Of course, you need to build a dense network. You need one locker every 1,000 people or every 500 meters, so there needs to be convenience. Also, a locker can be integrated into a network of pickup points. That's why InPost bought Mondial Relay. They enter a market with a player who already has a network of 8,000 pickup points, millions of parcels, and the integration with the merchant. That is the perfect actor to buy because you can leverage that network and add parcel lockers to their pickup point network. We believe that it will grow and accelerate because of the growth of ecommerce and the change in consumer habits.

I'm based in Madrid, and we're used to receiving all these parcels at our doorstep. It's kind of strange for me now to move to a different service and walk 300 or 500 meters to the APM. We understand that the population in Poland has been used to APMs from early on. But for planning extensions and opening in different countries, how do you see consumers reacting to this change in how parcels are delivered?

You need to see the market's different needs. There will always be people that have the need and the preference to receive their parcel at home. Still, there is one part of the market in terms of consumers that either they are not at home to receive the parcel or schedule a delivery with the courier, or they want to protect their privacy, like many people buying sex toys online. There is a need to have different options for the consumer to choose from. I'll give you an example. Before the food delivery – the on-demand food delivery companies – people were not used to buying food online, except maybe MacDonald's, Pizza Hut, or KFC. Now everyone is ordering food online. Why? Because the ecosystem was built.

It's the same with parcel lockers. Once you have the network, the convenience, the freedom of choice – lockers give the consumer freedom of choice – you can decide. You check out and choose between home delivery, office delivery, locker pickup in the metro station in Madrid, or a pickup point in the convenience store next to your office. You will decide which is more convenient for you. It's on the consumer side.

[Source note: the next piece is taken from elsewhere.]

Computed values

r²SCAN+rVV10 predicts that Np2Rb3Se6U (C2/m) has an electron mass (at 3° from a) of 0.28 m_e, an electron mass (along b) of 0.42 m_e and an electron mass (at 3° from the normal to the ab plane) of 0.75 m_e. r2SCAN meta-GGA predicts that the 99Ru Mössbauer effect in Al6NiRu5 (Immm) has a mean isomer shift against Ru metal of -0.40 mm/s.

From the courier side, if they get to the point where they cannot handle more than a certain number of parcels, they need to find alternative solutions and automation to increase the efficiency of a single carrier. There is a push on the logistics side and a change of habit on the consumer side. Maybe not every country will be suitable for parcel lockers. Still, Poland, for example, is becoming very hot because you have 15,000 lockers from InPost, Allegro is building their network, and Polish Post is building their network. I'm giving you news that isn't public yet, but next Monday, Polish Post will announce a network of 2,000 lockers, and Orlen, the largest petrol station company, is also building a network of lockers and pickup points. You see this pipe of InPost being the largest, and there are still another three or four companies trying to build networks.

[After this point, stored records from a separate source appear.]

Computed values

| compound | symmetry | method | result |
|---|---|---|---|
| ScKSe4 | #125 | r2SCAN+rVV10 | hole effective mass mh* in the (001) plane 0.29 m_e |
| Tb2PrK3Te6 | #12 | r2SCAN+rVV10 shifted to the HSE06 gap | index of refraction at 589 nm for light polarized perpendicular to the ab-plane 2.60; refractive index along the b axis at 589 nm 2.93; refractive index na at 589 nm 2.93 |
| ReSr3H7 | #194 | DFT (r2SCAN) | 5d-projected electron count per Re site in the occupied bands 6.9; DOS-weighted average of E − E_VBM over occupied Re 5d states -1.19 eV; 1s-projected electron count per H site in the occupied bands 1.4; DOS-weighted average of E − E_VBM over occupied H 1s states -4.02 eV |
| ordered Zr1.5Ti1.5Au | #25 | DFT (r2SCAN) | elastic tensor component C44 55.1 GPa; elastic tensor component C55 52.0 GPa; elastic tensor component C66 54.6 GPa |
| NiCu5S4 | #59 | DFT (r2SCAN) | maximum ρλ over the transport axes 36.0 ×10⁻¹⁶ Ω m² |
| cesium hexachlorotantalate(V) (CsTaCl6) | #15 | r2SCAN+rVV10 shifted to the HSE06 gap | lowest photon energy with direct absorption coefficient α_dir ≥ 1 μm⁻¹ 4.13 eV; theoretical absorption onset relative to the band gap 0.10 eV; lowest photon energy with direct absorption coefficient α_dir ≥ 10 μm⁻¹ 4.22 eV; direct absorption coefficient at 589 nm 0.00 per μm; photovoltaic efficiency limit of a 0.5 μm film from direct optical transitions 0.0 % |
| CuMg2InS4 | I-42m | DFT (r2SCAN) | 3d-projected electron count per Cu site in the occupied bands 9.8; DOS-weighted average of E − E_VBM over occupied Cu 3d states -0.93 eV; 5s-projected electron count per In site in the occupied bands 1.0; DOS-weighted average of E − E_VBM over occupied In 5s states -7.06 eV; 5p-projected electron count per In site in the occupied bands 1.6; 3p-projected electron count per S site in the occupied bands 5.1 |
| IrAgCl2F4 | #12 | DFT (r2SCAN) | magnetic polarization J 0.17 T; DOS spin polarization at EF -84 % |
| RuBa2O2Se2 | #12 | DFT (r2SCAN) | E_hull 57 meV per atom; E_coh per atom 4.92 eV/atom; density 6.04 g/cm³ |
| SnAuCu2 | #40 | DFT (r2SCAN) | 3d-projected electron count per Cu site in the occupied bands 9.8; centre of gravity of the occupied Cu 3d states with respect to the Fermi energy -3.00 eV; 5d-projected electron count per Au site in the occupied bands 9.7; centre of gravity of the occupied Au 5d states with respect to the Fermi energy -5.33 eV; 5s-projected electron count per Sn site in the occupied bands 1.6; centre of gravity of the occupied Sn 5s states with respect to the Fermi energy -7.79 eV |
| InSc5 | #65 | DFT (r2SCAN) | maximum ρλ over the transport axes 59.3 ×10⁻¹⁶ Ω m² |
| ZnAgRh2Ba4 | #187 | r2SCAN+rVV10 | DOS at the Fermi level 0.69 per eV per atom |
| Hf2ON2 | #1 | DFT (r2SCAN) | E_hull 0.0 meV per atom; E_coh per atom 7.50 eV/atom; density 10.5 g/cm³; SOC-corrected formation energy -2.464 eV/atom |
| InPd4Ba2Ge3 | #115 | DFT (r2SCAN) | absorptive part of the interband relative permittivity at 3 eV 5.8; absorptive part of the interband relative permittivity at 5 eV 6.8 |
| Al4IrEuSi2 | #123 | DFT (r2SCAN) | volume-specific absorption cross-section σ_abs/V of a small sphere in H₂O (400–700 nm) 13 μm²/μm³; volume-specific absorption cross-section σ_abs/V of a small sphere in H₂O (700–1350 nm) 5.5 μm²/μm³ |
| La2CoSe | Cmcm | r2SCAN+rVV10 | volume per atom 27 Å³/atom |
| ordered Mg0.5Hg0.5SO4 | #12 | DFT (r2SCAN) | r2SCAN band gap without spin-orbit coupling 3.29 eV |
| Ba3Au2In7 | R-3m | DFT (r2SCAN) | absorptive part of the interband relative permittivity at 0.5 eV 72; absorptive part of the interband relative permittivity at 0.75 eV 48; absorptive part of the interband relative permittivity at 1 eV 40; absorptive part of the interband relative permittivity at 1.25 eV 35; absorptive part of the interband relative permittivity at 1.5 eV 26; absorptive part of the interband relative permittivity at 2 eV 18 |
| Pt2La | #191 | DFT (r2SCAN) | 5d-projected electron count per La site in the occupied bands 1.9; centre of gravity of the occupied La 5d states with respect to the Fermi energy -3.43 eV; 4f-projected electron count per La site in the occupied bands 0.2; centre of gravity of the occupied La 4f states with respect to the Fermi energy -2.62 eV; 5d-projected electron count per Pt site in the occupied bands 9.0; centre of gravity of the occupied Pt 5d states with respect to the Fermi energy -3.48 eV |
| La2NSe | #166 | DFT (r2SCAN) | elastic tensor component C11 145 GPa; elastic tensor component C12 66.5 GPa; elastic tensor component C13 69.1 GPa; elastic tensor component C33 158 GPa; elastic tensor component C44 62.2 GPa; elastic tensor component C14 12.1 GPa |
| ZnBiBaF7 | #14 | DFT (r2SCAN) | n-type DOS effective mass 3.9 m_e; effective conduction band density of states (300 K) 1.9e+20 per cm³; energy distance from the lowest conduction band to the next 0.00 eV; valence-band hole effective mass 9.6 m_e; hole DOS mass mdh 8.7 m_e; effective density of states at the valence band edge at 300 K 6.5e+20 per cm³ |
| GaBiSr2O6 | #87 | DFT (r2SCAN) | theoretical energy band gap 1.0 eV |
| C14H10Cl4 | P21 | r2SCAN+rVV10 | n-type DOS effective mass 6.7 m_e; effective conduction band density of states (300 K) 4.3e+20 per cm³; energy distance from the lowest conduction band to the next 0.00 eV; valence-band hole effective mass 4.6 m_e; hole DOS mass mdh 4.9 m_e; effective density of states at the valence band edge at 300 K 2.7e+20 per cm³ |
| Mn9Zn2O13 | #2 | hybrid DFT (HSE06) | max. abs. magnetic moment per Mn atom (within atomic spheres) 4.07 μB |
| Sc3RhPd2 | P4/mmm | DFT (r2SCAN) | bare intraband plasma frequency ħω_p 5.86 eV; smallest principal Drude plasma energy ħω_p 5.59 eV; lowest plasmon energy 11.03 eV; −ε′/ε″ (633 nm) 0.52; solar absorptance αs (opaque) 39 %; daylight transmittance of a 10 nm film 50 % |
| CaH2Cl6 | #15 | r2SCAN+rVV10 | average Bader charge of Ca 1.61 e; average Bader charge of H 0.39 e; average Bader charge of Cl -0.40 e |
| Rb2KSbS4 | I-42m | r2SCAN+rVV10 | absolute value of the nuclear quadrupole coupling constant of potassium 4.60 MHz; highest K NQR frequency 2.30 MHz; electric field gradient Vzz at Sb -0.39 ×10²¹ V/m²; asymmetry parameter η of the Sb EFG tensor 0.00; absolute value of the nuclear quadrupole coupling constant of antimony 5.17 MHz; highest Sb NQR frequency 1.55 MHz |
| Ga2Rh3Mg | #164 | DFT (r2SCAN) | absolute value of the nuclear quadrupole coupling constant of gallium 1.66 MHz; highest Ga NQR frequency 0.828 MHz |
| V3O7P | #160 | r2SCAN+U | μ_V 1.52 μB |
| InCa2S4 | #2 | DFT (r2SCAN) | hole effective mass at 13° from the b axis 3.7 m_e; mh at 13° to [100] 8.8 m_e |
| Mg4LaCa3 | #123 | DFT (r2SCAN) | partial DOS of Ca 3d states at EF per eV and Ca atom 0.78; partial DOS of La 5d states at EF per eV and La atom 1.25; partial DOS of La 4f states at EF per eV and La atom 0.13 |
| Ta2CrZn2O8 | #2 | r2SCAN+U | elastic tensor component C44 27.7 GPa; elastic tensor component C55 46.6 GPa; elastic tensor component C66 70.4 GPa; elastic tensor component C14 -5.7 GPa; elastic tensor component C15 9.2 GPa; elastic tensor component C16 13.2 GPa |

In the UK, there are thousands of lockers. Italy is starting; France as well. In Germany, there are 20,000 or 50,000 lockers installed by DHL. It's just a question of time. Let me give you another example; before ATMs, what did people do? They went to the bank. Why? Because there were no ATMs. People knew only one thing. If you want money, go to the bank, get the money from the bank, and put it under the mattress. Now, you can collect money from ATMs, banks, convenience stores. I was on my way back to the office, and I needed some cash. I went to the 7-Eleven in Hong Kong, I bought a bottle of water for HK$7, or 70 cents, and I got 500 HK$ – €50 fifty euros – cashback; easy. Now, I can get cash in many ways. Why? Because people have built the network, they've built infrastructure, they've built the service. It will be the same with lockers.

It makes sense. Moving onto the business model, regarding Allegro and the Polish Post building their own networks, how do you think the competitive dynamics in a particular country will work in the end? As we understand, there could be a location plus brand advantage, but now it's a bit counterintuitive. If InPost is so dominant, why are Allegro and Polish Post building their own networks? How do you see competitive dynamics evolving in the market? In other words, what chance of success do you see for Allegro and the Polish Post and why?

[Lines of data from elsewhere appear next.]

DFT results

gaseous GeCp(OH), name: (cyclopentadienyl)(hydroxo)germanium; B2GP-PLYP-D3(BJ)//ωB97X-D3(BJ) (remark: not checked against measurements); vertical ionization energy 8.81 eV; adiabatic ionization energy (the cation is rearranged) 8.24 eV; adiabatic electron affinity (the anion is rearranged) 0.29 eV; anion vertical detachment energy (the anion is rearranged) 0.84 eV
β-Si3N4(0001) slab capped with 6.0 NH2/nm² and 6.0 NH/nm², etch step (*N)2(*NH)Si(OH) + HF(g) → (*N)2(*NH)SiF + H2O(g) (HF replacing OH), 1.50 nm² slab model; HSE06-D3(BJ)//r²SCAN+rVV10 with a ωB97M-V cluster correction (remark: r2SCAN+rVV10 missed its lab check on barriers); activation barrier (from the adsorbed state) 1.66 eV; transition-state energy (relative to the separated reactants) 1.01 eV; reverse barrier (from the adsorbed products) 1.72 eV
clean (100)-oriented TiN surface, MoO2Cl2 adsorbed, in-plane cell area 1.16 nm², pressure of the gas 10 Pa; transition-state theory on rev-vdW-DF2//r²SCAN+rVV10 (remark: not checked against measurements); log10 of the equilibrium fractional coverage by the intact molecule, ignoring reactions (250 °C) 0.0
the reaction 3 Ir(acac)3(g) + 5 SiH4(g) → Ir3Si5(s) + 9/2 CH3CHCH2(g) + 9 CH2CO(g) + 9/2 C2H4(g) + 9/2 CO2(g) + 10 H2(g), acac: acetylacetonate; ωB97M(2) with measured sublimation enthalpies and rev-vdW-DF2's formation energy of the solid (remark: the same calculation in ωB97M-V missed its lab check); reaction enthalpy at 298 K 9.69 eV
180° ferroelectric domain wall lying in the (21-30) plane of wurtzite Al0.833Ga0.167N, stepped IDB* (a kink each 2½ cells), propagating through movement of those kinks, one randomly drawn configuration (216 sites); HSE06 on r²SCAN+rVV10 geometries (remark: not checked against measurements); wall energy 302 mJ/m²
near-interfacial (V_O + 2 F) defect in the a-Al2O3/bixbyite In2O3(001) heterostructure, 2.4 Å inside the bixbyite In2O3 layer, measured from interface 1; HSE06 (remark: one site in one model; not checked against measurements); passivation reaction energy (negative if exothermic) exchanging atoms with F2 molecules (Fermi level at mid-gap of bixbyite In2O3) -4.63 eV; passivation reaction energy (negative if exothermic) from 2 HF, releasing H2 (Fermi level at mid-gap of bixbyite In2O3) 1.18 eV
amorphous SiO2 with 4.1 OH/nm², reaction O-H* + SiMe3(OEt) → O-SiMe2(OEt)* + CH4 (first ligand exchange), lateral cell area of 1.45 nm²; r²SCAN+rVV10 (remark: one patch of a glass that a learned potential made); length of the new Si-O bond in the product 1.68 Å
clean Si0.75Ge0.25(001)-2×1, strained to the lattice of Si (−1.0%), reaction Si2H6(g) → Si2H5* + H* (dissociative adsorption) at the two atoms of one dimer (bare Ge and bare Ge), 2.36 nm² cell; r²SCAN+rVV10 (remark: one random arrangement of the alloy); length of the new Si-Ge bond in the product 2.38 Å; length of the new H-Ge bond in the product 1.54 Å
amorphous In-Ga-Zn oxide (In:Ga:Zn = 10:1:1), O atom (bonded to 3 In and 1 Zn; 2.50 Å from the defect) at interstitial H (charge +1; as a hydroxyl; nearest metals In at 2.5 Å, In at 2.6 Å, In at 2.6 Å, In at 2.9 Å and In at 3.1 Å); HSE06 on r²SCAN geometries (remark: such values missed their lab check; a learned potential made the glass); quadrupole coupling C_Q of ¹⁷O 3.35 MHz
pre-reactive complex for WCl5 + Si(OOH)(OSiH3)3 → W(OOSi(OSiH3)3)Cl4 + HCl (gas phase), doublet; second reactant: a molecular model of a hydroperoxide; surface modeled: silica; ωB97X-D3(BJ); entropy at 298 K and 1 bar relative to the separated reactants -211.3 J/(mol K); W-O distance (additional bond between the two reactants) 2.20 Å; W-O Mayer bond order (additional bond between the two reactants) 0.34; total Hirshfeld charge on the first reactant's atoms -0.06 e; net spin population on the first reactant's atoms 0.97
the reaction CH2C(C)C(CHC)CHCHCC* → CCHCCHCHCC* + CH2CC* on Ru(10-11); rev-vdW-DF2; C-C distance in the transition state (breaking bond) 2.01 Å; magnitude of the transition state's imaginary frequency (rigid slab) 339 cm-1; net Bader charge on the adsorbate in the transition state -2.09 e; zero-point correction to the forward barrier -0.05 eV
Cu(111)-mediated dissociation AlH(N(CH3)3)_ad → Al(N(CH3)3)_ad + H_ad; optB88-vdW//rev-vdW-DF2 (remark: this method puts whole depositions too far uphill); reaction energy (each species adsorbed separately) 0.20 eV
Li-site Yb at the (11-20) 180° domain boundary in R3c LiNbO3, for the Y wall, with a charge-+2 defect at (0.25, 0.25, 0.25) in rhombohedral coordinates of the non-polar parent and a wall defect density of 1 per 82 Å²; r²SCAN+rVV10 (remark: not checked against measurements; uncorrected for its images' field, which can attract the wall); binding energy to the wall (positive if they attract) 0.026 eV; size of its energy difference between the two domains 0.000 eV
SrIrGe3 [I4mm], r2SCAN structure; r²SCAN with spin–orbit coupling + Boltzmann transport with a constant mean free path (remark: the same calculation in r2SCAN missed its lab check; the mean Hall coefficient's sign depends on the scattering that is assumed); apparent carrier density from the size of the mean Hall coefficient at 295 K 34.5 ×10²² cm⁻³; Hall mobility at 295 K per nm of mean free path 0.0904 cm²/(V s)
zincblende GaP, Ni_Ga; HSE06 (remark: this method missed its lab check on levels); zero phonon line (hole capture at charge -2) 1.68 eV; relaxation energy (hole capture at charge -2) 0.16 eV; mean phonon energy (hole capture at charge -2) 29 meV; lower bound on the Huang Rhys factor (hole capture at charge -2) 5.5; classical barrier to nonradiative capture (hole capture at charge -2) 3.63 eV; emission peak if radiative (hole capture at charge -2) 1.52 eV
Al0.75Sc0.25N (wurtzite), B content 8.33% of cation sites, (0001) film, 0% biaxial strain, one Al32Sc12B4N48 SQS, single-domain; LDA (remark: the same calculation in r2SCAN+rVV10 missed its lab check); piezoelectric constant d33,f of a clamped film (along its normal) 11.30 pm/V
non-crystalline InGaZnO4, 12 O atoms (those within 4 Å of the defect) at an O vacancy (charge 0; the missing O was bonded to 3 In and 1 Ga; nearest metals In at 1.7 Å, In at 2.2 Å, Ga at 2.2 Å, In at 2.3 Å and Ga at 3.5 Å); r²SCAN (remark: not checked against measurements; a learned potential made the glass; it may ionize in a larger cell); mean initial-state O 1s binding-energy shift (relative to the same atoms without the defect) 0.11 eV
gas-phase reaction Bi(OEt)3 → Bi(OH)(OEt)2 + C2H4; PBE0-D3(BJ); magnitude of the transition state's imaginary frequency 1815 cm-1; C-H distance in the transition state (breaking bond) 1.446 Å; O-C distance in the transition state (breaking bond) 1.816 Å; O-H distance in the transition state (forming bond) 1.213 Å
cubic W [Im-3m], sulfur interstitial at a screw dislocation with Burgers vector b = 1/2⟨111⟩, 1/2⟨111⟩ dislocation, line along ⟨111⟩, one defect every 8.2 Å along the dislocation; PBEsol; distance from S to its nearest atom (in the bulk) 2.12 Å; Löwdin charge of S (in the bulk) 0.38 e
HfI4 on bare C54-phase TiSi2(001), non-dissociative adsorption, θ = 0.64 nm⁻²; rev-vdW-DF2 (remark: the thin slab distorts; the surface is metastable, as it has a lower form); shortest bond from adsorbate Hf to surface Si 2.59 Å
SiMe4 adsorbed on fluorinated monoclinic HfO2(001), with 7.6 bridging F per nm², coverage 0.95 per nm², intact; rev-vdW-DF2//r²SCAN+rVV10 (remark: not checked against measurements; one of several forms of this termination; the surface is metastable, as it has a lower form); adsorption energy (negative if bound) -0.47 eV
wurtzite BeO [P63mc], P migration by the interstitial mechanism, path: the lowest for long-range travel, charge -1; PBEsol (remark: a rival form or path lies close; not checked against measurements); lowest principal value of the saddle's elastic dipole less the ground state's orientation average (positive if it expands the crystal) -9.4 eV; middle principal value of the saddle's elastic dipole less the ground state's orientation average (positive if it expands the crystal) 3.1 eV; highest principal value of the saddle's elastic dipole less the ground state's orientation average (positive if it expands the crystal) 11.3 eV
HBr on 2×1-reconstructed Si0.5Ge0.5(100) with both atoms of each dimer capped by one Cl, non-dissociative adsorption, θ = 0.82 nm⁻²; r²SCAN+rVV10 (remark: one random arrangement of the alloy); net Bader charge on the adsorbate 0.00 e; vacuum level shift on adsorption 0.21 eV
1,3-dimethylimidazol-2-ylidene adsorbed on hydroxylated α-Al2O3(0001), with 15.3 bridging OH per nm², coverage 0.73 per nm², intact; RPBE-D3//r²SCAN+rVV10 (remark: not checked against measurements); adsorption energy (negative if bound) -0.91 eV
thermal ALD of Rh on Rh(211) using Rh(C2H4)2(acac) and HCOOH, doses: 10 Pa for 2 s then 100 Pa for 10 s, with 5 s purges, acac: acetylacetonate; a mean-field microkinetic model on r²SCAN+rVV10//rev-vdW-DF2 (worse than guessing on published processes) (remark: this model missed its lab check; every site acts as a step edge in the model; the model has no sink for the precursor's carbon, so any that stays limits growth; the slab's lower magnetic state isn't used); lowest temperature of the ALD window (scanned from 50 to 400 °C) 350 °C
InN(11-20) clean surface, reaction Mg (adatom) + In (top layer) → Mg (top layer) + In (adatom) (incorporation of an adatom), lateral cell area of 1.40 nm²; r²SCAN+rVV10; Bader charge of the Mg atom (as an adatom) 1.14 e; Bader charge of the Mg atom (in the top layer) 1.67 e
the gas-phase dissociative electron attachment e⁻ + AlF3(CO) → AlF2(CO)⁻ (as loosely held pieces) + F; r²SCAN-D4//ωB97X-D3(BJ) (remark: not checked against measurements); thermochemical threshold energy at 0 K 5.23 eV
the gas-phase dissociative electron attachment e⁻ + GeH3(NMe2) → GeH2(NMe2)⁻ + H; B2GP-PLYP-D3(BJ)//ωB97X-D3(BJ) (remark: not checked against measurements); thermochemical threshold energy at 0 K 1.84 eV
amorphous In-Ga-Zn oxide (In:Ga:Zn = 1:3:2), O atom (of a hydroxyl; neighbours Ga at 1.99 Å (which has 5 O), Ga at 2.02 Å (4 O), In at 2.43 Å (5 O); H at 0.971 Å; 0.97 Å from the defect) at an O vacancy holding two H (charge +2; as one H on metal and a hydroxyl; the missing O was bonded to 2 In, 1 Ga and 1 Zn; nearest metals Ga at 1.7 Å, In at 2.2 Å, Zn at 2.6 Å, In at 2.7 Å and Ga at 3.7 Å); LAK on r²SCAN geometries (remark: such values missed their lab check; a learned potential made the glass); quadrupole coupling C_Q of ¹⁷O -6.61 MHz; field-gradient asymmetry η 0.22
cubic diamond (C), Ti_C; HSE06 (remark: less sure for a partly filled d or f shell; the host's gap may be too narrow; this method missed its lab check); transition level above valence band (0/-1) 4.12 eV; transition level below conduction band (0/-1) 1.17 eV
CH3C(CH2)N adsorbed on Si-terminated CoSi2(111); rev-vdW-DF2; shortest bond from adsorbate C to surface Si 1.96 Å; shortest bond from adsorbate N to surface Si 1.77 Å; shortest bond from adsorbate N to surface Co 1.94 Å; longest C-H bond length within the adsorbate 1.11 Å; longest C-C bond length within the adsorbate 1.50 Å; C-N bond length within the adsorbate 1.29 Å
SiMe3(NMe2) adsorbed on amorphous Si2N2O with 1.7 NH2, 3.4 OH and 3.4 NH per nm², non-dissociative adsorption, θ = 0.85 nm⁻²; r²SCAN+rVV10 (remark: one small patch, and a learned potential made the glass; the surface is metastable, as it has a lower form); net Bader charge on the adsorbate 0.05 e; vacuum level shift on adsorption -0.51 eV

Let's start from another country to give an example. In the US, the largest ecommerce market in the world, you don't have only FedEx. You have FedEx, UPS, and Amazon, who no one realizes is now one of the largest courier companies in the world. Moving to Poland, the market needs more than one player. The thing is that InPost has 15,000 lockers. To compete with InPost, who have created a gigantic moat, will be very difficult because you have to grab the best. You have to build the same size, density, and coverage, and you also have to grab the best locations.

Now, there will be a fight for the best location for the locker. Going back to the example of ATMs, you now find ATMs for HSBC and a couple of other banks when you go into a shopping mall. The same thing will happen for lockers. The battle will move soon to residential lockers. There are already companies in the US, patent-pending, that are doing a very special locker. This is where the battle will move because no one can beat residential lockers. But a residential locker needs to be carrier agnostic and open to every courier and every kind of delivery.

To answer your question, I want to give you the overall picture, InPost will continue to be the dominant player in the market. It's not only because of the parcel lockers but also because of the six regional sorting centers. They have 64 depots all over Poland. This is a unique competitive advantage, but Allegro will succeed because they have volume. They can fill their lockers, and they want to protect themselves. If Amazon goes to Poland and buys InPost, Allegro is over. They will not have the lockers to deliver their parcels. So the move from Allegro is a protective move if, in the future, Amazon buys InPost in Poland.

Orlen is a political move because they have 7,000 to 8,000 petrol stations. They want to leverage the network of the petrol stations, and they have the budget. For Allegro, the challenge is that Allegro is buying the machines from a Chinese manufacturer because we lost that project, and they're developing the software themselves; it's taking longer than expected. Orlen will buy machines from Modern-Expo, but they don't have all the compliance software for the carrier agnostic, so this will be their challenge. And now Polish Post has the volume. They have the location because they have the post offices, so they will probably succeed. They want to install 2,000 lockers in the next 24 months, and they will announce this next Monday. I know the numbers because we are the suppliers.

You say InPost has a gigantic moat, but on the other hand, everyone who's entering the market has a reasonable chance of being successful. So where's my moat?

Let me explain again. InPost has a gigantic moat because they have 15,000 locations and a fulfillment network including the six regional sorting centers and 64 depots. If you want to compete with InPost on the same level, you need to build the same infrastructure, which will be almost impossible, because it's not only a big investment but the time. But the networks that the other companies are building, like Polish Post or Allegro, will be set up to fulfill and deliver their own volumes. Does this make sense?

Okay.

So Polish Post doesn’t need the volume from InPost to fill their network of lockers. Allegro doesn’t need InPost to fill their lockers because they have their own volume.